For the most part, Shirky focuses on positive aspects of this change. New business models arise, protesters are empowered to take on corrupt governments, and volunteers band together to create wonderful new services like Wikipedia.  That’s all good and well. But at times I felt as though he was blind to the possible downsides. Yes, volunteers made Wikipedia possible but will volunteers somehow magically make up for the work of reporters displaced by the turmoil in media? (Just to use one rather self-serving example, ahem).  And are people really likely to “come together to do big things for love,” as Shirky puts it, or will they continue to do the petty, mean things people generally do, only on a larger scale?

Mr. Shirky momentarily shook my generally cynical outlook. But then I perused the comments section on a few stories at my workplace, Living on Earth, where we do a lot of reporting on climate change. I saw the internet trolls at work trying to dismiss the reality of a warming planet (many of them no doubt well funded by fossil fuel interests). My usual gloomy point of view soon returned.

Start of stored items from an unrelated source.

Calculated properties

The (010) surface of Ge2BiSbTe5 in Cm (12.1 Å film) was studied in r²SCAN, where its calculated energy gap equals 0.74 eV.
the (010) Cd2Hg3Se2Te3 surface in Cm, No. 8 (film thickness 9.2 Å) was studied in r²SCAN+rVV10, where its calculated energy gap equals 1.16 eV.
Within GGA-PBEsol, In5As4Sb in I-4m2 is found to have a calculated energy gap of 0.00 eV.
BiSbSeTe2 in R3m was studied in DFT-LDA (remark: doubtful: the gap is so narrow that the bands may be crossed or inverted), where its calculated energy gap equals 0.14 eV.
Within HSE03, the (110) CsRbFCl surface in P4mm, No. 99 (film thickness 9.5 Å) is found to have a calculated energy gap of 5.61 eV.
Within GGA-PBE, zeta-Fe2N-type CV2 is found to have a calculated energy gap of 0.00 eV. Experimentally, VC0.5 (alloy, orthorhombic, Pbcn) has a band gap of 0 eV (a metal, no gap).
Within DFT-LDA, the (10-10) hexagonal nickel(II) selenide surface (film thickness 12.5 Å) is found to have a calculated energy gap of 0.00 eV.
The (110) surface of B2 ScRh in Pm-3m (6.8 Å film) was studied in HSE, where its calculated energy gap equals 0.00 eV. Measurements on bulk ScRh (CsCl type, Pm-3m) find a band gap of 0 eV (a metal, no gap).
The (11-20) surface of In3Al2P2As3 in R3m (4.1 Å film) was studied in HSE, where its calculated energy gap equals 2.53 eV.
A two-dimensional crystal of SnGeSe2 in P21/m, No. 11 (1 ML) was studied in DFT-LDA, where its calculated energy gap equals 0.72 eV.
InGaP2N4O2 in P1, No. 1 was studied in WC, where its calculated energy gap equals 3.08 eV.
beta-Ge3N4 in P63/m was studied in GGA-PBE, where its calculated energy gap equals 2.17 eV.
Within DFT-LDA, Mn2ZnS3 in Immm, No. 71 (remark: not the ground state) is found to have a calculated energy gap of 0.00 eV.
Within GGA-PBEsol, the (010) face of lautite (CuAsS) in Pnma, No. 62 (film thickness 3.8 Å) (remark: doubtful: the gap is so narrow that the bands may be crossed or inverted) is found to have a calculated energy gap of 0.05 eV.
Within HSE03, a sheet of Bi2S3 in R-3m (1 layer) is found to have a calculated energy gap of 1.59 eV. In experiments on bulk Bi2S3 (Pnma), the band gap is 1.3 eV (direct).
Within HSE, InGaS3 in C2/m, No. 12 is found to have a calculated energy gap of 1.87 eV. Experimentally, InGaS3 (P61) has a band gap of 2.73 eV (imaging spectroscopic ellipsometry).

Finally, I found reading a book about the internet a strange experience. The author’s giving us the many reasons publishing is doomed but at the same time I’m thinking, “I’d never read this material in this depth if it were presented on the internet.” There’s something about a book that allows us to absorb the depth and context and understand big issues, even if the big issue is the internet, and how it’s making books obsolete.